Peter said he did not know what was done for CoastWatch day/night CWF files. I examined a few of these from the North East region, and it appeared that they also switched from daytime to nighttime cloud tests in the middle of the image. But the NOAA distribution site (http://www.class.noaa.gov) only appeared to have CWFs containing the sun_zenith variable for dates after late 1999.

Peter mentioned that the cwangles program from the CoastWatch Utilities could compute the solar zenith, but the values would only be approximate beacuse the program assumed that all pixels were obtained by the sensor at the same moment in time. I tried this approach but the 80 degree solar zenith line did not line up with the line where the cloud tests appeared to switch. Because of this, I do not believe that day/night CWF files will be useable for users who want to use some cloud tests and ignore others.

sunZenithVariable

Python type:	unicode or None
Default value:	u'sun_zenith'
Minimum length:	1

Name of the CoastWatch variable to extract from the solar zenith file and use as the solar zenith image (e.g. "sun_zenith").

useDayCloudTest1

Python type:	bool
Default value:	False

If True, daytime pixels that failed the CLAVR-1 Reflective Gross Cloud Test (bit 1 of the cloud mask) will be masked. If False, this cloud test will be ignored.

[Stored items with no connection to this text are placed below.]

Computed values

According to HSE06+D3(BJ), SbPOCl8 (space group Pnma) (at 1.5 GPa) has a volume of 23.5 Å3/atom. In the lab, SbPOCl8 (Pnma) at ambient pressure shows a volume of 26.86 Å³/atom (diffraction).

According to LDA+U, Sr₂CoZnO₂Se₂ (space group P3m1) has a volume of 19.1 Å3/atom.

According to PET-MAD-S 1.6 (machine-learned potential), ordered Hg₀.₂₅Zn₀.₇₅S₀.₂₅Te₀.₇₅ (space group R3m) (+1.5% biaxial strain in the (0001) plane) has a volume of 28.4 Å3/atom.

At the r2SCAN+rVV10 level, PdPtSe₂O₆ (space group P-1) shows a volume of 14.9 Å3/atom.

At the rVV10 level, C₆H₂₂Br₄N₂Sn (space group P-1) (at 1 GPa) shows a volume of 10.8 Å3/atom.

According to PET-OMAD-S (machine-learned potential), CdMg5Te6 (space group P3m1) has a volume of 33.5 Å3/atom.

At the EAM (force field) level, MoPt₄Ni₃ (space group I4/mmm) (at 6 GPa) shows a volume of 13.0 Å3/atom.

At the DFT-PBEsol level, VNbTaO₆ (space group P4₂nm) (spins alternating (001) planes) shows a volume of 11.2 Å3/atom.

## monoclinic Y3Bi5Se12 [Pm]
r²SCAN results
average volume per atom: 30 Å^3/atom

## hexagonal CaMgN2 [P63/mmc]
r²SCAN results
net magnetization: 0.0 μB/atom

## orthorhombic KAuCO3 [Cmmm]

According to CoastWatch researcher Peter Hollemans, the same CLAVR-1 test is used for both CWF and HDF files, but for HDF files, the CLAVR-x thresholds are used instead of than of the CLAVR-1 thresholds.

This parameter is ignored for nighttime pixels. For a discussion of how pixels are classified as daytime or nighttime, please see the documentation for the cloud mask file parameter.

In CoastWatch cloud masks, bit 1 is the least significant bit, and a value of 0 for a bit indicates that the cloud test passed, while 1 indicates it failed. For more details about the cloud tests, please see the CoastWatch and CLAVR documentation.

useDayCloudTest2

Python type:	bool
Default value:	False

If True, daytime pixels that failed the CLAVR-1 Reflectance Uniformity Test (bit 2 of the cloud mask) will be masked. If False, this cloud test will be ignored.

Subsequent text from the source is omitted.